Chris Cillizza, the poster-child of everything that is wrong
about political journalism, whines
about lack of access to the Clinton campaign:
Do you not think it is of value to know how Hillary Clinton spent her time since leaving the State Department? And how the Clinton Foundation handled its business with various donors who would, undoubtedly, still be in the picture if she was elected president? Or what she thinks of the Trans-Pacific Partnership and the fight currently happening in Congress? Or Iran? Or the Middle East?
You get the idea. The role of the media in this process is to show voters who these people are, really, and to explain how these people would govern the country if elected. Like the media or not, that’s a very important role — and one that is essential to a functioning democracy.
Such pompous bullshit from the asshole who once wrote
My job is to assess not the rightness of each argument but to deal in the real world of campaign politics in which perception often (if not always) trumps reality. I deal in the world as voters believe it is, not as I (or anyone else) thinks it should be.
Do voters need to be informed about Hillary's position on the Pacific trade deal? Of course. But no one is looking at Cillizza to deliver that information. He's even said he doesn't care whether an argument is right or not! Thankfully, in this day and age, he is as irrelevant as Mark Halperin's insipid
candidate scoring system.
The day when the political media was instrumental in getting a candidate's message out is over. Candidates now have myriad vehicles to communicate their message straight to the voters without having it wrung through the old media's filter. As consumers, this allows us to avoid the spin and biases of those reporters.
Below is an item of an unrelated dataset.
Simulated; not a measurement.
{"formula": "HfZr2Ni4As4", "space_group": "Pm", "property": "plasma frequency and Fermi velocity", "method": {"name": "r²SCAN", "program": "The DFT code and BoltzTraP2 26.3.1", "known_error": "In our tests on 28 metals, its plasma frequencies missed the measured ones by 13% in the median and were mostly too high, most of all in the magnets Fe and FeSn, at 1.7 and 2.6 times the measured."}, "notes": ["BoltzTraP2 interpolated the bands from 819 irreducible k-points. The sums over the Fermi surface are at 300 K, without spin–orbit coupling. The plasma frequency is Drude's, unscreened. All electrons are taken to have one mean free path λ, which isn't calculated. Correlations that make electrons heavier are left out."], "caution": "Some of these results are doubtful; see the notes after them.", "values": {"plasma_frequency_eV": 1.12, "rms_fermi_velocity_1e5_m_per_s": 2.17, "resistivity_times_mean_free_path_1e-16_ohm_m2": 91.6, "lowest_plasma_frequency_eV": 0.86, "highest_plasma_frequency_eV": 1.29, "resistivity_times_mean_free_path_along_best_axis_1e-16_ohm_m2": 69.5, "resistivity_times_mean_free_path_along_worst_axis_1e-16_ohm_m2": 145}, "structure": {"cell": {"a": 6.433, "b": 3.808, "c": 7.194, "beta": 90.11}, "sites": [["Hf", "1a", 0, 0, 0], ["Zr", "1b", 0.0476, 0.5, 0.6223], ["Zr", "1b", 0.5397, 0.5, 0.4856], ["Ni", "1a", 0.3704, 0, 0.7516], ["Ni", "1a", 0.8843, 0, 0.3668], ["Ni", "1b", 0.1393, 0.5, 0.246], ["Ni", "1b", 0.6655, 0.5, 0.8675], ["As", "1a", 0.2591, 0, 0.4105], ["As", "1a", 0.75, 0, 0.6883], ["As", "1b", 0.2966, 0.5, 0.9399], ["As", "1b", 0.7613, 0.5, 0.1826]], "relaxed_in": "r²SCAN", "starting_structure": "a calculated one from the Open Quantum Materials Database"}, "ground_state": {"method": "r²SCAN", "program": "dft", "energy_above_hull_meV_per_atom": 32, "magnetic_order": "none"}, "notes_on_the_results": {"notes": ["The plasma frequency is 1.29 eV along b, 1.17 at 21° from c and 0.86 at 21° from the normal to the bc plane, with a root mean square of 1.12. On their own k-mesh, these sums have 0.16 states per eV and atom at the Fermi level.", "The resistivity times λ is 69.5 × 10⁻¹⁶ Ω m² along b, 87.5 at 20° from [10−1] and 145 at 22° from the normal to the bc plane, with a harmonic mean of 91.6.", "In this method it has few carriers, whose number rests on a slight overlap of the bands, so these figures are only rough."]}, "run_times": {"this_property": ["r²SCAN single point with band energies, 5 runs (11 atoms, 240 k-points): from 17 s (bands at 124 k-points) to 50 s (bands at 819 k-points) on 16 vCPUs (AMD EPYC), summing to 2.9 min.", "BoltzTraP2, band interpolation and Boltzmann transport, 3 runs (11 atoms, 4 bands): from 3 s (124 irreducible k-points) to 5 s (819 irreducible k-points) on 4 vCPUs (AMD EPYC), summing to 11 s.", "Together these used 47 vCPU-minutes."]}}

So who will ask the politicians the "hard questions"? Well, if by "hard questions" you mean ask whatever it is that has Fox News currently in a tizzy, then sure, the political hack reporters will do that. But if you're talking about things that actually matter to people, then don't hold your breath. The political press corps hasn't done that in forever.
The difference now is that no one reads their newspapers or watches their TV shows anymore. That era is over. In this age of social media, they genuinely don't matter. (And for the whiners, this response sums it up.)
So yes, if you're Hillary Clinton, you damn right ignore the dinosaur press corps. Fuck them. They haven't earned any respect, and there's nothing they can offer that is of any value to Hillary (or any other Democrat for that matter). And worst of all, there's nothing they can offer of value to the voters either.
It's now up to us and the partisan media to use modern media tools (like the social networks) to pressure our candidates to speak about the issues that we care about. It's not so easy as outsourcing it to the old press corps, but those guys weren't getting it done anyway.